**Task item**
If a line in the listing below includes the string "this", pull it out.

**Given data**
| compound | symmetry | case | theory | remark | result | experimental value |
|---|---|---|---|---|---|---|
| Mg3Zn2O5 | I4/mmm | (110) surface, 6.4 Å film | DFT (PBEsol) | - | ionization potential 4.72 eV | - |
| Ti2BSn | P63/mmc, No. 194 | - | SCAN | - | mean density of states in a window of roughly ±0.4 eV centred on EF 0.350 states/eV per atom | - |
| germanium(IV) sulfide (10-11) | P3221, No. 154 | 8.0 Å film | DFT (PBEsol) | - | ionization potential 6.28 eV | - |
| L12 TiCo3 | - | - | DFT (PBEsol) | - | magnetic moment per atom 0.59 μB/atom | - |
| TaSiC2 (11-20) | R3m, No. 160 | 8.0 Å film | DFT (r2SCAN) | doubtful: it includes the strain energy of another functional's geometry | surface energy γ 1.96 J/m² | - |
| AsSbSe3 | Pnma, No. 62 | substitutional Mg on the Sb site, 1 in 8 | rVV10 | - | lattice constant a 13.06 Å; cell length b 3.921 Å; cell length c 10.58 Å; mean distance between the dopant and its 5 nearest neighbours 2.745 Å; volumetric strain based on volume per atom -0.964 % | - |
| ordered Mg2.5Zn2.5Au | Pm, No. 6 | - | DFT (PBE) | - | V/N 18.3 Å^3/atom | - |
| C11b TaNi2 (110) | - | 6.7 Å film | DFT (PBEsol) | - | electron work function 4.35 eV | - |
| palladium platinum germanide (Pd4Pt2Ge3) | Amm2, No. 38 | - | DFT (PBEsol) | doubtful: it includes the strain energy of another functional's geometry | ΔH_mix relative to Pt2Ge (P-62m) and Pd2Ge (P-62m) -29.65 meV/atom | - |
| hexagonal trisodium antimonide (0001) | - | 4.8 Å film | DFT (PBE) | - | calculated lowest direct bandgap 0.561 eV | Na3Sb (hexagonal, Na3As type, P63/mmc): band gap 1.1 eV (n-type) |
| B1 niobium(IV) carbide (001) | - | 4.4 Å film | DFT (r2SCAN) | - | average nearest-neighbour interatomic distance 2.128 Å; film thickness measured between the outermost atomic centers 2.233 Å; minimum atomic pair distance r_min 2.128 Å | - |
| In3GaSe3S | P3m1, No. 156 | substitutional Hg on the Ga site, 1 in 4 | PBE+D3(BJ) | - | lattice constant a 3.960 Å; cell length c 16.31 Å; mean distance between the dopant and its 4 nearest neighbours 2.709 Å; volumetric strain based on volume per atom 0.411 % | - |
| CuAl2SiN4 | P-6m2 | - | DFT (PBEsol) | - | bulk modulus 211 GPa | - |
| wolframite-type scandium orthotantalate | P2/c, No. 13 | - | DFT (PBE) | - | V/N 11.9 Å^3/atom | - |
| FeCo4 intermetallic | I4/mmm, No. 139 | - | DFT (PBEsol) | without LO-TO splitting | highest Γ-point phonon frequency 299 1/cm | - |
| magnesium silicon nitride (11-20) | R-3m, No. 166 | 8.5 Å film | DFT (PBEsol) | - | calculated E_gap 2.40 eV | bulk MgSiN2 (Pna21): band gap 5.6 eV (X-ray emission and absorption) |
| cadmium indium aluminum oxide (CdInAlO4) | R3m, No. 160 | - | DFT (PBE) | - | lattice constant a 3.355 Å; cell length c 27.24 Å; crystallographic density Dx 5.970 g cm⁻³; average nearest-neighbour interatomic distance 2.017 Å; minimum atomic pair distance r_min 1.859 Å | - |
| zincblende boron monophosphide (110) | - | 8.0 Å film | DFT-LDA | - | ionization potential 5.86 eV | - |
| CdI2-type platinum(IV) selenide | - | sheet, 2 layers | optB88-vdW | doubtful: it includes the strain energy of another functional's geometry | cleavage energy Ecl 0.38 J/m² | - |
| BN | P-6m2 | neutral B vacancy (site 2 of 2), 48-atom cell | DFT (r2SCAN) | - | calculated largest eigenvalue gap in the neighborhood of the Fermi level 2.853 eV; calculated energy of the lowest unoccupied state relative to the highest occupied state 0.000 eV | undoped BN (P-6m2): optical gap 6.04 eV (deep-UV cryogenic micro-photoluminescence of the exciton) |
| calcium telluride (CaTe2) | Pa-3, No. 205 | - | PBE0@PBE | - | calculated E_gap 3.36 eV | - |
| Al4TeSeS2 | P3m1, No. 156 | substitutional Hg on the Al site (site 1 of 4), 1 in 16 | DFT-LDA | doubtful: it includes the strain energy of another functional's geometry | substitution energy 1.39 eV | - |
| α-molybdic oxide | - | sheet, 2 layers | HSE06@PBE | - | calculated E_gap 3.26 eV | bulk MoO3 (Pnma): band gap 2.9 eV (direct) |
| ordered SnS1.75Se0.25 | Cm, No. 8 | sheet, 2 layers | PBE+D3(BJ) | doubtful | electron effective mass m* 0.39 m_e | - |
| ZnSiP2 | R3m | (11-20) surface, 5.7 Å film | DFT (PBEsol) | - | surface energy γ 0.78 J/m² | - |
| YAlO3 | R-3c | (11-20) surface, 8.0 Å film | PBE0@PBE | - | ionization potential 8.05 eV | - |
| Sb3GaSe2S2Te2 | Cm, No. 8 | - | DFT-LDA | doubtful: it includes the strain energy of another functional's geometry | ΔHf -0.23 eV per atom | - |
| ordered Hf0.5Zr0.5O2 (010) | P21/m, No. 11 | 7.1 Å film | HSE06@PBE | - | calculated lowest direct bandgap 5.450 eV | - |
| FeCo8Se4S4 | I4/mmm, No. 139 | - | PET-OMat-S (machine-learned potential) | - | bulk modulus 121 GPa | - |
| hafnium titanium nitride (HfTiN) | Cmmm, No. 65 | - | DFT (PBE) | - | ΔHf -1.29 eV per atom | - |
| potassium metal | - | (0001) film, about 8 Å thick | PBE+D3(BJ) | - | electron work function 2.38 eV | - |
| ordered Hf0.6Zr0.4N | C2/m, No. 12 | - | r2SCAN+rVV10 | - | mean density of states in a window of roughly ±0.4 eV centred on EF 0.301 states/eV per atom | - |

First-principles data

Q: What does harmonic transition-state theory on r²SCAN+rVV10//rev-vdW-DF2 give for the reaction TiHF<sub>3</sub>* + H* → TiF<sub>3</sub>* + H<sub>2</sub>* on Al-terminated γ-TiAl(110) (remark: the same calculation in rev-vdW-DF2 missed its lab check on barriers; the energy of spin polarization is rev-vdW-DF2's; the saddle is only one stage's, and another may be higher; DFT didn't follow the whole path; the slab's lower magnetic state isn't used)?
A: The log10 of the backward rate constant in site⁻¹ s⁻¹ at 300 °C and unit coverages is 9.4.

Q: What does HSE06 (partly with r²SCAN force constants) + T-matrix and Boltzmann transport give for aluminum-site copper in alpha-Al<sub>2</sub>O<sub>3</sub> (R-3c, No. 167) (charge -2, Cu relaxed off the site, no free-carrier scattering, averaged over directions) (remark: the same calculation in r2SCAN missed its lab check on dopants that give free carriers; the defect's scattering is probably a little low; may not be converged in the phonon mesh)?
A: The concentration of defects at which the phonon thermal conductivity at 300 K falls by 10% is 2.4e+19 per cm³ and the concentration of defects at which the phonon thermal conductivity at 300 K falls by 50% is 3.8e+20 per cm³.

Task: estimate the vdW-DF2 result for hexafluoroacetylacetone (enol) adsorbed on W(110), with half a layer of O in threefold hollows (2×1) (coverage 0.88 per nm², intact) (remark: not checked against measurements).
Answer: E<sub>ads</sub> (negative for stable adsorption) -0.55 eV

Task: estimate the RPBE ΔSCF on r²SCAN+rVV10 geometries result for an I atom (bonded to 3 Rh of the surface; one of 3 alike) of reacted SiI4 (split into ISi (on Rh) and 3 × I (on Rh)) on bare Rh(111) surface (coverage 1.01 per nm²) (remark: its lab check passed, but had no case like this; other products may be lower).
Answer: I 3d5/2 core-electron binding energy (CEBE) from E<sub>F</sub> on a scale anchored to one measured line 619.75 eV

Task: estimate the r²SCAN + T-matrix and Boltzmann transport result for magnesium-site cobalt in MgO (Fm-3m, No. 225) (neutral, 3 unpaired electrons, 1e20 defects/cm³) (remark: this method missed its lab check; leaves out scattering by the defect's spin or reorientation).
Answer: average inverse relaxation time for phonon-defect scattering at 2 THz (mass term only) 0.22 ns⁻¹, average inverse relaxation time for phonon-defect scattering at 3 THz (mass term only) 1.5 ns⁻¹, average inverse relaxation time for phonon-defect scattering at 4 THz (mass term only) 8.0 ns⁻¹, average inverse relaxation time for phonon-defect scattering at 6 THz (mass term only) 150 ns⁻¹, average inverse relaxation time for phonon-defect scattering at 8 THz (mass term only) 41 ns⁻¹ and average inverse relaxation time for phonon-defect scattering at 12 THz (mass term only) 18 ns⁻¹

Q: What does ωB97M-V//ωB97X-D3(BJ) give for the gas-phase reaction Rh(acac)(COD) + Si<sub>2</sub>H<sub>6</sub> → Rh(SiH<sub>3</sub>)<sub>2</sub>(acac)(COD) (acac: acetylacetonate, cod: 1,5-cyclooctadiene) (remark: this method missed its lab check on activation energies)?
A: The enthalpy of activation at 298 K (singlet pathway, from separated reactants) is 42.2 kJ/mol.

Q: What does r²SCAN+rVV10 give for the reaction Si-O + H2S → Si-SH + H-O of one molecule with one Si-O bond in amorphous phase of SiO<sub>2</sub> (at one 1.64 Å bond picked for a low product, with the attacked Si bonded to 4 O, and the leaving O to 2 Si at an angle of 128° to the bond) (remark: a learned potential made the glass)?
A: The ZPE correction to the energy of the unreacted molecule next to the bond (relative to the free gas and bare glass) is 0.07 eV, the ΔZPE‡ relative to the separated gas molecule and glass host is -0.01 eV and the zero-point energy correction to the reaction energy (relative to the free gas and the empty glass) is 0.15 eV.

Task: estimate the B2GP-PLYP-D3(BJ)//ωB97X-D3(BJ) result for the gas-phase dissociative ionization e⁻ + Ge(GeH3)Cl3 → Ge(GeH3)Cl2⁺ + Cl + 2 e⁻ (remark: not checked against measurements).
Answer: thermodynamic threshold (T = 0 K) 11.28 eV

Computed values

When Cu₂Co₂PtNi [P4/mmm] (+1% biaxial strain in the (001) plane) is calculated with AM05, the net moment is 0.7 μB per atom. When Sc4Se5S [Fdd2] is calculated with r²SCAN, the calculated band gap is 1.0 eV. When cadmium nitride [R3̄c] is calculated with r²SCAN, the density of states within about 0.2 eV of the Fermi level is 0.120 states/eV per atom. When SnPo [F4̄3m] is calculated with PBEsol, the density of states within about 0.2 eV of the Fermi level is 0.366 states/eV per atom, the mean Fermi velocity is 4.620 10⁵ m/s, the elastic constant C11 is 22.81 GPa, the elastic constant C12 is 26.16 GPa and the elastic constant C44 is -11.43 GPa. When NaGe2H3O5 [P1] is calculated with r²SCAN, the volume is 14 Å³ per atom. When In₂Ga₃AlSb₆ [Pmm2] is calculated with PET-MAD-S 1.6 (machine-learned potential) (remark: without LO-TO splitting), the top optical phonon is 315 cm⁻¹. We ran r²SCAN on Cu₂CdSiSe₂Te₂ [Fmm2] and found that its lowest optical phonon at the zone centre (negative if imaginary) is 43.30 cm⁻¹. When Ga2CS [I-42d] is calculated with PBEsol, the hole mass (harmonic mean over directions) is 0.323 m_e, the shear modulus (Hill average) is 66.43 GPa, the Young's modulus (Hill average) is 166.6 GPa, the elastic constant C11 is 173.9 GPa and the elastic constant C12 is 79.09 GPa. We ran r²SCAN on RuPt [P4/mmm] (on the lattice of FePt) (remark: without LO-TO splitting) and found that its top optical phonon is 228 cm⁻¹. We ran r²SCAN on Al₃B₂P₃As₂ [R3m] (+0.75% biaxial strain in the (0001) plane) (remark: without LO-TO splitting) and found that its top optical phonon is 743 cm⁻¹. When Cs₂SiS₃ [C2/m] (-0.75% uniaxial strain along [010]) is calculated with HSE06, the calculated smallest direct gap is 4.071 eV. When BaNiSn₃ [I4mm] (on the lattice of SrNiSn3) is calculated with r²SCAN, the density of states within about 0.2 eV of the Fermi level is 0.335 states/eV per atom, the Drude plasma energy (mean over directions) is 4.210 eV, the Drude plasma energy (in the basal plane) is 4.490 eV, the Drude plasma energy (along c) is 3.584 eV, the resistivity times mean free path, ρλ (mean over directions) is 19.81 10⁻¹⁶ Ω m² and the resistivity times mean free path, ρλ (in the basal plane) is 17.60 10⁻¹⁶ Ω m². When In₄GaAsSb₄ [R3m] is calculated with PET-MAD-S 1.6 (machine-learned potential), the volume is 32 Å³ per atom. We ran PBEsol on HSE06 bands + spin-orbit coupling on GaAlN₂ [R3m] (at 2 GPa) and found that its electron mobility at 300 K (mean over directions) is 1383 cm²/(V s), its electron mobility at 300 K (in the basal plane) is 1370 cm²/(V s), its electron mobility at 300 K (along c) is 1409 cm²/(V s), its hole mobility at 300 K (mean over directions) is 66.17 cm²/(V s), its hole mobility at 300 K (in the basal plane) is 90.69 cm²/(V s) and its hole mobility at 300 K (along c) is 17.14 cm²/(V s). In experiments on Al0.5Ga0.5N (alloy, P63mc), the electron mobility is 74 cm²/(V s) (film, 4.4e+18 carriers per cm³, n-type, Si-In co-doped) and the electron mobility is 33.6 cm²/(V s) (film, doped, 1.4e+18 carriers per cm³, 295 K, Hall mobility, van der Pauw Hall effect). In experiments on Al0.5Ga0.5N (alloy, wurtzite, P63mc), the hole mobility is 2.7 cm²/(V s) (film, 2.2e+17 carriers per cm³, p-type, Mg-doped, on AlN/sapphire template). We ran PBEsol on Al₄P₃As [P4̄m2] and found that its hole mass (harmonic mean over directions) is 0.329 m_e, its shear modulus (Hill average) is 43.85 GPa, its Young's modulus (Hill average) is 111.9 GPa, its elastic constant C11 is 150.5 GPa and its elastic constant C12 is 35.94 GPa. When D03-ordered triiron aluminide is calculated with LDA (remark: doubtful: the run may have ended in a false, metastable or unconverged electronic or spin state), the largest spin moment on one atom is 2.072 μB. As measured, it has an ordered moment of 2.14 μB (D03, for Fe, the other Fe site, not Fe1). When Sc₅Au [C2/m] is calculated with HSE06, the density of states within about 0.2 eV of the Fermi level is 0.979 states/eV per atom. When B₄PAsSb₂ [R3m] (-0.5% uniaxial strain along [11-20]) is calculated with HSE06, the calculated smallest direct gap is 2.026 eV, the energy relative to the unstrained cell is 0.317 meV/atom and the uniaxial stress, positive in tension is -1.355 GPa. We ran r²SCAN on Hf₄C₂AsTe [P6̄m2] and found that its calculated band gap is 0.0 eV. When In₂TeSeH₂ [P6̄m2] is calculated with PET-OMat-S (machine-learned potential), the shear modulus (Hill average) is 9.46 GPa, the Young's modulus (Hill average) is 26.38 GPa, the elastic constant C11 is 69.92 GPa, the elastic constant C12 is 58.31 GPa, the elastic constant C13 is 21.97 GPa and the elastic constant C33 is 52.14 GPa. We ran HSE06 on Cd₃Hg₂SeTe₄ [R3m] (-1.6% biaxial strain in the (10-10) plane) and found that its volume is 33 Å³ per atom. We ran TM on Ca₃Hf₂PbO₉ [P3̄m1] and found that its hole mass (harmonic mean over directions) is 1.372 m_e. We ran HSE06 on ZnHg₄Se₅ [I4̄] and found that its energy of formation is -0.4 eV per atom. We ran HSE06 on MgHgZn₂Te₄ [I4̄2m] and found that its calculated band gap is 1.8 eV.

**Answer for the task**
Task: estimate the RPBE ΔSCF on r²SCAN+rVV10 geometries result for an I atom (bonded to 3 Rh of the surface; one of 3 alike) of reacted SiI4 (split into ISi (on Rh) and 3 × I (on Rh)) on bare Rh(111) surface (coverage 1.01 per nm²) (remark: its lab check passed, but had no case like this; other products may be lower).
Task: estimate the r²SCAN + T-matrix and Boltzmann transport result for magnesium-site cobalt in MgO (Fm-3m, No. 225) (neutral, 3 unpaired electrons, 1e20 defects/cm³) (remark: this method missed its lab check; leaves out scattering by the defect's spin or reorientation).
Q: What does ωB97M-V//ωB97X-D3(BJ) give for the gas-phase reaction Rh(acac)(COD) + Si<sub>2</sub>H<sub>6</sub> → Rh(SiH<sub>3</sub>)<sub>2</sub>(acac)(COD) (acac: acetylacetonate, cod: 1,5-cyclooctadiene) (remark: this method missed its lab check on activation energies)?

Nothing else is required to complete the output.